Marie Skłodowska-Curie Actions Doctoral Networks
Abel Muñiz

Abel Muñiz

Consultant and Marie Skłodowska-Curie Actions expert

A closing date of 28 November, €435 million in available funds and a big taboo to break: this is how the Marie Skłodowska-Curie Actions Doctoral Networks call for proposals is shaping up. Although the focus of the action is on doctoral students, it is no less true that companies play a fundamental role in these grants. The belief that only the academic sector can benefit from them, although widespread, is totally erroneous. It is time to debunk the myth.

Under pillar 1 of the Horizon Europe R&D&I funding programme, the Marie Skłodowska-Curie Actions Doctoral Networks (MSCA-DN) recognise the crucial role of doctoral training in advancing scientific excellence, seeking to boost researchers’ careers. However, it should be noted that funding must be applied for by an international consortium, which may include not only public and private universities and research centres, but also companies and other non-academic organisations. Participating organisations will be beneficiary partners if they are responsible for the recruitment of the doctoral researchers, or associate members if they only host them during their stays and collaborate in the training and supervision programmes.

In this way, the MSCA-DN transcend the traditional boundaries of academia and provide tools for doctoral students to come into close contact with industry, business, and other relevant sectors, ensuring that their research has a real-world impact, aligned with the needs of society and the market. By bridging the gap between academia and industry, the programme enhances the employability of doctoral students and fosters a culture of innovation and knowledge exchange.

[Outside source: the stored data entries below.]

At the ML-HSE06 + spin-orbit coupling level, the AlAs/In0.6875Al0.3125As interface, strained to AlP (001) (remark: this method failed a lab check) shows a barrier height for electrons going from AlAs to In0.6875Al0.3125As of -0.12 eV.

- Fd-3m MgSc2S4(110) on P63/mmc InGaO3(11-20): ML-r2SCAN+rVV10 with HSE06 band edges ΔEv (MgSc2S4 relative to InGaO3) 1.47 eV
- Fm-3m Na2O(110) on P42/mnm SnO2(100): ML-r2SCAN+rVV10 with HSE06 band edges ΔEv (Na2O relative to SnO2) 1.55 eV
Estimates, from a fitted model

# ML-estimated heat conductivity [W/(m K)]
AlGa<sub>0.02</sub>Sb<sub>0.98</sub> 29
CuBiSBr2 0.73
Ag<sub>5</sub>RbTe<sub>3</sub> 0.19
Ir<sub>0.5</sub>Co<sub>0.5</sub>O<sub>2</sub> 13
- ZrTi4As4(31-2) slab (space group C2/m): ML-r²SCAN work function 3.95 eV
- TiRhCd2 (space group Cmcm), (170) surface: ML-r²SCAN work function 4.05 eV
- CuHf6N4 (space group P-3m1), (01-13) surface: ML-r²SCAN work function 3.33 eV
- Mn2TiC2(01-12) slab (space group P-3m1): ML-r²SCAN work function 4.09 eV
Surrogate-model predictions for known or invented materials (not calculations):

Ag(001)/Ti-terminated TiB2(0001) was studied in ML-r2SCAN+rVV10 (remark: this method failed a lab check), where its reversible work per unit area to separate the interface into two free surfaces equals 3.33 J m-2.
Zn(0001)/rutile-structured GeO2(100) was studied in ML-r2SCAN+rVV10 (remark: this method failed a lab check), where its reversible work per unit area to separate the interface into two free surfaces equals 0.44 J m-2.
Within ML-r2SCAN+rVV10, Mo(110)/N-terminated Ta2N(0001) (remark: this method failed a lab check) is found to have a reversible work per unit area to separate the interface into two free surfaces of 4.15 J m-2.
Ni(111) on Ti-ended TiB2(0001) (aluminium diboride structure) was studied in ML-r2SCAN+rVV10 (remark: this method failed a lab check), where its reversible work per unit area to separate the interface into two free surfaces equals 5.57 J m-2.
Within ML-r2SCAN+rVV10, Bi(0001)/CoSi2(110) (remark: this method failed a lab check) is found to have a reversible work per unit area to separate the interface into two free surfaces of 1.10 J m-2.
Within ML-r2SCAN+rVV10, Fe(110)/Ti-terminated Ti5Si3(10−11) (remark: this method failed a lab check) is found to have a reversible work per unit area to separate the interface into two free surfaces of 3.89 J m-2.
Within ML-r2SCAN+rVV10, Pt(111)/NaTaO3(001) (remark: this method failed a lab check) is found to have a reversible work per unit area to separate the interface into two free surfaces of 0.97 J m-2.
Within ML-r2SCAN+rVV10, Cu(001)/WSi-terminated W5Si3(110) (remark: this method failed a lab check) is found to have a reversible work per unit area to separate the interface into two free surfaces of 3.89 J m-2.
Within ML-r2SCAN+rVV10, AgMg(110)/SrVO3(110) (remark: this method failed a lab check) is found to have a reversible work per unit area to separate the interface into two free surfaces of 1.22 J m-2.
Sb(0001) on Hf-ended SrHfO3(010) (orthorhombic perovskite structure) was studied in ML-r2SCAN+rVV10 (remark: this method failed a lab check), where its reversible work per unit area to separate the interface into two free surfaces equals 0.43 J m-2.
Within ML-r2SCAN+rVV10, Pd(111) on Ta-ended TaN(0001) (ε-TaN structure) (remark: this method failed a lab check) is found to have a reversible work per unit area to separate the interface into two free surfaces of 5.85 J m-2.
TiN(001)/MgWO4(010) was studied in ML-r2SCAN+rVV10 (remark: this method failed a lab check), where its reversible work per unit area to separate the interface into two free surfaces equals 0.81 J m-2.
Within ML-r2SCAN+rVV10, Be(0001) on LiF(001) (rock salt structure) (remark: this method failed a lab check) is found to have a reversible work per unit area to separate the interface into two free surfaces of 0.23 J m-2.
Within ML-r2SCAN+rVV10, Re(0001)/Mo-terminated Mo3Si(001) (remark: this method failed a lab check) is found to have a reversible work per unit area to separate the interface into two free surfaces of 4.53 J m-2.
Within ML-r2SCAN+rVV10, Bi(0001)/rutile-structured SiO2(100) (remark: this method failed a lab check) is found to have a reversible work per unit area to separate the interface into two free surfaces of 0.22 J m-2.
Ir(001) on C-ended MoC(0001) (tungsten carbide structure) was studied in ML-r2SCAN+rVV10 (remark: this method failed a lab check), where its reversible work per unit area to separate the interface into two free surfaces equals 6.35 J m-2.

Estimates, from a fitted model

Columns: ML-estimated compression modulus [GPa]; ML-estimated ΔH_f [eV/atom]; ML-estimated Debye temperature Θ_D [kelvin]; ML-estimated shear modulus [GPa]; ML-estimated average atomic volume [Å³/atom]
HoAsRh = 127 -1.2 260 55 18.30
As1 P1 Tl1 Tm1 = 66 -0.75 210 32.4 23.9
Cr2 O12 Si3 Sr3 = 146 -3.1 610 83 11.79
Dy2 Ge2 In3 O34 Ta9 = 195 -2.9 410 68 12.12
SrS2O7 (strontium pyrosulfate) = 28.9 -2.1 290 13.7 14.91
Au0.17Pd0.83Te2 (gold palladium telluride) = 63 -0.27 210 26.1 24.4
Sm2SrGa2Te7 (samarium strontium gallium telluride) = 35.6 -1.2 180 18.2 32.1
Li1.8Na0.2Cu0.925Fe0.05O2 = 81 -1.6 480 40.8 9.96
NiSnO3 (nickel(II) stannate) = 185 -1.7 510 83 10.93
Ir3 P5 = 233 -0.78 470 142 15.00
Sr5Sn3O = 43.8 -1.2 220 25.3 30.7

Opportunities for companies in the Marie Skłodowska-Curie Actions Doctoral Networks

Beyond these objectives, in each of the three categories of doctoral network included in the MSCA-DN there are interesting opportunities from which the non-academic sector can benefit. The most important is undoubtedly the Industrial Doctorate (MSCA-DN-ID), where at least half of the doctoral training must take place outside academia, to better match the skills acquired with the needs of the public and private sectors.

This call allows for the recruitment of a maximum of 15 pre-doctoral researchers, who could be employed in the academic sector for the full time, although they will have to undertake a secondment of at least 50% of this time in a non-academic company. In this scheme, the non-academic entity could only be an associate member, while the academic entity would be the sole beneficiary.

However, doctoral students could be employed in a company for 100% of their doctoral studies and undertake secondments in other centres for a maximum of half of the time. In this case, the non-academic entity would be the beneficiary of the grant and the academic would be an associate member. Alternatively, doctoral students could be subject to multiple contracts, where they would be recruited for 50% or less of the duration of the grant by an academic beneficiary and recruited for the remainder of the time by a non-academic beneficiary. In this scheme, both entities would be beneficiaries of the grant.

Provision of seconded staff and supervision

Regardless of who recruits doctoral students, the provision of seconded staff from universities (common to all doctoral networks included in MSCA-DN) is a key opportunity for the non-academic sector. These temporary stays in other entities of the consortium cannot exceed one third of the duration of the doctoral programme in the case of the MSCA-DN Standard/Regular option, a limitation that does not exist neither for the MSCA-DN-ID nor in the Joint Doctorate (MSCA-JD) leading to double or multiple doctoral degrees, recognised in at least two EU Member States or Horizon Europe associated countries.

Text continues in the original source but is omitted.